• **BRIEF**: Copy each line below exactly.

(Saved data entries)

::::::

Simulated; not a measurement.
{"formula": "CaCuSn", "space_group": "Pnma", "property": "Bader charges", "method": {"name": "r²SCAN, with Bader's analysis of the density", "program": "our DFT code", "known_error": "In our tests on over 100 crystals, our DFT code's and VASP's mean charges of an element differed by 0.01 e in the median, and by about 0.3 e at most, in perchlorates, where our DFT code's match a calculation with all the electrons."}, "notes": ["A Bader charge is not an oxidation state: in a salt it's usually smaller, and in an alloy it also counts how the atoms share the space.", "Our own script averages the atoms' charges, and gives any maximum of the density on a bond between two like atoms of a non-metal or metalloid to those atoms.", "Electrons between the atoms, as in an electride, count as an atom's unless the density has a maximum there.", "The values leave out spin–orbit coupling."], "values": {"mean_charges_e": {"Ca": 1.36, "Cu": -0.57, "Sn": -0.79}, "mean_basin_volumes_Å3": {"Ca": 14.3, "Cu": 20.4, "Sn": 31.3}}, "structure": {"cell": {"a": 7.376, "b": 4.555, "c": 7.861}, "sites": [["Ca", "4c", 0.0075, 0.25, 0.2028], ["Cu", "4c", 0.3098, 0.25, 0.9155], ["Sn", "4c", 0.1926, 0.25, 0.5878]], "relaxed_in": "r²SCAN", "starting_structure": "a calculated one from the Alexandria database"}, "ground_state": {"method": "r²SCAN", "program": "our DFT code", "energy_above_hull_meV_per_atom": 7, "magnetic_order": "none"}, "run_times": {"this_property": ["Our DFT code, r²SCAN single point with Bader charges (12 atoms, 320 k-points): 35 s on 4 vCPUs (AMD EPYC)."]}}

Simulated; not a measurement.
{"formula": "CuAlGeS4", "space_group": "I-4", "property": "band gap", "method": {"name": "HSE06, without phonons or spin–orbit coupling, but for the values that name the coupling", "program": "dft", "known_error": "In our tests on 80 compounds of Cu or Ag, HSE06 missed the measured gap by 0.35 eV on average, and was usually too narrow."}, "notes": ["Coordinates of k are in the reciprocal axes of the conventional cell."], "structure": {"cell": {"a": 5.338, "c": 10.031}, "sites": [["Cu", "2a", 0, 0, 0], ["Al", "2b", 0, 0, 0.5], ["Ge", "2c", 0, 0.5, 0.25], ["S", "8g", 0.2452, 0.2498, 0.3719]], "relaxed_in": "r²SCAN", "starting_structure": "a calculated one, made by putting other elements into a structure from the Materials Project or the Crystallography Open Database and relaxing it with the learned potential PET-OMat"}, "values": {"band_gap_eV": 2.97, "gap_type": "indirect", "valence_top_at": "Γ", "conduction_bottom_at": "zone-boundary point k = (0, 0, 1)", "least_direct_gap_eV": 3.18, "least_direct_gap_at": "Γ", "band_gap_with_spin_orbit_eV": 2.96}, "ground_state": {"method": "r²SCAN", "program": "dft", "energy_above_hull_meV_per_atom": 0, "band_gap_eV": 2.06, "magnetic_order": "none"}, "notes_on_the_results": {"notes": ["The gap with spin–orbit coupling is HSE06's, less the 0.01 eV that the coupling takes from the gap in r²SCAN on this structure."]}, "run_times": {"this_property": ["HSE06 single point with band energies (7 atoms, 75 k-points, bands at 7 k-points): 13 s on 16 vCPUs (AMD EPYC).", "r²SCAN+SOC single point with band energies (7 atoms, 75 k-points, with a search for the band edges over many further k-points): 18 s on 16 vCPUs (AMD EPYC).", "Together these used 8.3 vCPU-minutes.", "Of these, the runs added for a study of the band edges with spin–orbit coupling (methods run: r²SCAN+SOC) used 4.8 vCPU-minutes.", "A calculation may also rest on runs that weren't added for it."]}}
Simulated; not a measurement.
{"formula": "LaHfF7", "space_group": "P2_1", "property": "second-order optical susceptibility", "method": {"name": "r²SCAN perturbation theory to third order, for the electrons at low frequency with the ions held", "program": "The DFT code, with our own scripts for the figures over directions", "known_error": "In our tests on 17 crystals with gaps over 1.5 eV in r²SCAN, a main entry was typically 15% from the one measured with infrared light and at worst 3 times it, in NaNO₂, and small entries were far rougher."}, "notes": ["The response has local fields but no excitons, and keeps r²SCAN's own gap, which is about 7.4 eV on its k-mesh, though a mesh can miss the band edges.", "d is half of χ⁽²⁾, in Voigt's notation with x along a, y along b and z normal to both. Symmetry, and Kleinman's at low frequency, gives the entries that aren't listed, and all change sign in the inverted crystal.", "A powder's d is Kurtz and Perry's root mean square over orientations, which ignores phase matching. The largest d is a size, without its sign.", "Miller's ratio is the powder's d over the cube of the mean linear susceptibility.", "The values leave out spin–orbit coupling.", "The remaining notes are on the crystal's structure and ground state.", "The gap of a halide in r²SCAN is typically 25 to 35% too narrow, by our tests."], "structure": {"cell": {"a": 6.344, "b": 5.887, "c": 8.525, "beta": 102.42}, "sites": [["La", "2a", 0.159, 0, 0.1879], ["Hf", "2a", 0.3097, 0.0101, 0.7233], ["F", "2a", 0.0704, 0.7851, 0.7126], ["F", "2a", 0.063, 0.6757, 0.0294], ["F", "2a", 0.1035, 0.2719, 0.7071], ["F", "2a", 0.2638, 0.0006, 0.4841], ["F", "2a", 0.3539, 0.0195, 0.9629], ["F", "2a", 0.4584, 0.7428, 0.2702], ["F", "2a", 0.459, 0.2719, 0.257]], "relaxed_in": "r²SCAN", "starting_structure": "a calculated one from the Materials Project"}, "values": {"powder_d_pm_per_V": 0.08, "largest_d_with_pump_and_harmonic_polarised_alike_pm_per_V": 0.16, "light_polarised_for_that_d": "along b", "d_pm_per_V": {"d22": -0.16, "d16": 0.06, "d14": 0.05, "d23": 0.03}, "refractive_indices_for_light_polarised": {"at θ = 82° from z and φ = 0° from x": 1.476, "along b": 1.477, "at θ = 8° from z and φ = 180° from x": 1.485}, "miller_ratio_pm_per_V": 0.049}, "ground_state": {"method": "r²SCAN", "program": "dft", "energy_above_hull_meV_per_atom": 27, "magnetic_order": "none"}, "run_times": {"this_property": ["r²SCAN DFPT Raman tensors and χ⁽²⁾ with their ground state (18 atoms, 18 k-points, further k-points of its own for the field's response): 90 s on 16 vCPUs (Intel Xeon)."]}}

::::::

• **RESPONSE TO THE EXERCISE**:
Simulated; not a measurement.
{"formula": "CaCuSn", "space_group": "Pnma", "property": "Bader charges", "method": {"name": "r²SCAN, with Bader's analysis of the density", "program": "our DFT code", "known_error": "In our tests on over 100 crystals, our DFT code's and VASP's mean charges of an element differed by 0.01 e in the median, and by about 0.3 e at most, in perchlorates, where our DFT code's match a calculation with all the electrons."}, "notes": ["A Bader charge is not an oxidation state: in a salt it's usually smaller, and in an alloy it also counts how the atoms share the space.", "Our own script averages the atoms' charges, and gives any maximum of the density on a bond between two like atoms of a non-metal or metalloid to those atoms.", "Electrons between the atoms, as in an electride, count as an atom's unless the density has a maximum there.", "The values leave out spin–orbit coupling."], "values": {"mean_charges_e": {"Ca": 1.36, "Cu": -0.57, "Sn": -0.79}, "mean_basin_volumes_Å3": {"Ca": 14.3, "Cu": 20.4, "Sn": 31.3}}, "structure": {"cell": {"a": 7.376, "b": 4.555, "c": 7.861}, "sites": [["Ca", "4c", 0.0075, 0.25, 0.2028], ["Cu", "4c", 0.3098, 0.25, 0.9155], ["Sn", "4c", 0.1926, 0.25, 0.5878]], "relaxed_in": "r²SCAN", "starting_structure": "a calculated one from the Alexandria database"}, "ground_state": {"method": "r²SCAN", "program": "our DFT code", "energy_above_hull_meV_per_atom": 7, "magnetic_order": "none"}, "run_times": {"this_property": ["Our DFT code, r²SCAN single point with Bader charges (12 atoms, 320 k-points): 35 s on 4 vCPUs (AMD EPYC)."]}}

Simulated; not a measurement.
{"formula": "CuAlGeS4", "space_group": "I-4", "property": "band gap", "method": {"name": "HSE06, without phonons or spin–orbit coupling, but for the values that name the coupling", "program": "dft", "known_error": "In our tests on 80 compounds of Cu or Ag, HSE06 missed the measured gap by 0.35 eV on average, and was usually too narrow."}, "notes": ["Coordinates of k are in the reciprocal axes of the conventional cell."], "structure": {"cell": {"a": 5.338, "c": 10.031}, "sites": [["Cu", "2a", 0, 0, 0], ["Al", "2b", 0, 0, 0.5], ["Ge", "2c", 0, 0.5, 0.25], ["S", "8g", 0.2452, 0.2498, 0.3719]], "relaxed_in": "r²SCAN", "starting_structure": "a calculated one, made by putting other elements into a structure from the Materials Project or the Crystallography Open Database and relaxing it with the learned potential PET-OMat"}, "values": {"band_gap_eV": 2.97, "gap_type": "indirect", "valence_top_at": "Γ", "conduction_bottom_at": "zone-boundary point k = (0, 0, 1)", "least_direct_gap_eV": 3.18, "least_direct_gap_at": "Γ", "band_gap_with_spin_orbit_eV": 2.96}, "ground_state": {"method": "r²SCAN", "program": "dft", "energy_above_hull_meV_per_atom": 0, "band_gap_eV": 2.06, "magnetic_order": "none"}, "notes_on_the_results": {"notes": ["The gap with spin–orbit coupling is HSE06's, less the 0.01 eV that the coupling takes from the gap in r²SCAN on this structure."]}, "run_times": {"this_property": ["HSE06 single point with band energies (7 atoms, 75 k-points, bands at 7 k-points): 13 s on 16 vCPUs (AMD EPYC).", "r²SCAN+SOC single point with band energies (7 atoms, 75 k-points, with a search for the band edges over many further k-points): 18 s on 16 vCPUs (AMD EPYC).", "Together these used 8.3 vCPU-minutes.", "Of these, the runs added for a study of the band edges with spin–orbit coupling (methods run: r²SCAN+SOC) used 4.8 vCPU-minutes.", "A calculation may also rest on runs that weren't added for it."]}}
Simulated; not a measurement.
{"formula": "LaHfF7", "space_group": "P2_1", "property": "second-order optical susceptibility", "method": {"name": "r²SCAN perturbation theory to third order, for the electrons at low frequency with the ions held", "program": "The DFT code, with our own scripts for the figures over directions", "known_error": "In our tests on 17 crystals with gaps over 1.5 eV in r²SCAN, a main entry was typically 15% from the one measured with infrared light and at worst 3 times it, in NaNO₂, and small entries were far rougher."}, "notes": ["The response has local fields but no excitons, and keeps r²SCAN's own gap, which is about 7.4 eV on its k-mesh, though a mesh can miss the band edges.", "d is half of χ⁽²⁾, in Voigt's notation with x along a, y along b and z normal to both. Symmetry, and Kleinman's at low frequency, gives the entries that aren't listed, and all change sign in the inverted crystal.", "A powder's d is Kurtz and Perry's root mean square over orientations, which ignores phase matching. The largest d is a size, without its sign.", "Miller's ratio is the powder's d over the cube of the mean linear susceptibility.", "The values leave out spin–orbit coupling.", "The remaining notes are on the crystal's structure and ground state.", "The gap of a halide in r²SCAN is typically 25 to 35% too narrow, by our tests."], "structure": {"cell": {"a": 6.344, "b": 5.887, "c": 8.525, "beta": 102.42}, "sites": [["La", "2a", 0.159, 0, 0.1879], ["Hf", "2a", 0.3097, 0.0101, 0.7233], ["F", "2a", 0.0704, 0.7851, 0.7126], ["F", "2a", 0.063, 0.6757, 0.0294], ["F", "2a", 0.1035, 0.2719, 0.7071], ["F", "2a", 0.2638, 0.0006, 0.4841], ["F", "2a", 0.3539, 0.0195, 0.9629], ["F", "2a", 0.4584, 0.7428, 0.2702], ["F", "2a", 0.459, 0.2719, 0.257]], "relaxed_in": "r²SCAN", "starting_structure": "a calculated one from the Materials Project"}, "values": {"powder_d_pm_per_V": 0.08, "largest_d_with_pump_and_harmonic_polarised_alike_pm_per_V": 0.16, "light_polarised_for_that_d": "along b", "d_pm_per_V": {"d22": -0.16, "d16": 0.06, "d14": 0.05, "d23": 0.03}, "refractive_indices_for_light_polarised": {"at θ = 82° from z and φ = 0° from x": 1.476, "along b": 1.477, "at θ = 8° from z and φ = 180° from x": 1.485}, "miller_ratio_pm_per_V": 0.049}, "ground_state": {"method": "r²SCAN", "program": "dft", "energy_above_hull_meV_per_atom": 27, "magnetic_order": "none"}, "run_times": {"this_property": ["r²SCAN DFPT Raman tensors and χ⁽²⁾ with their ground state (18 atoms, 18 k-points, further k-points of its own for the field's response): 90 s on 16 vCPUs (Intel Xeon)."]}}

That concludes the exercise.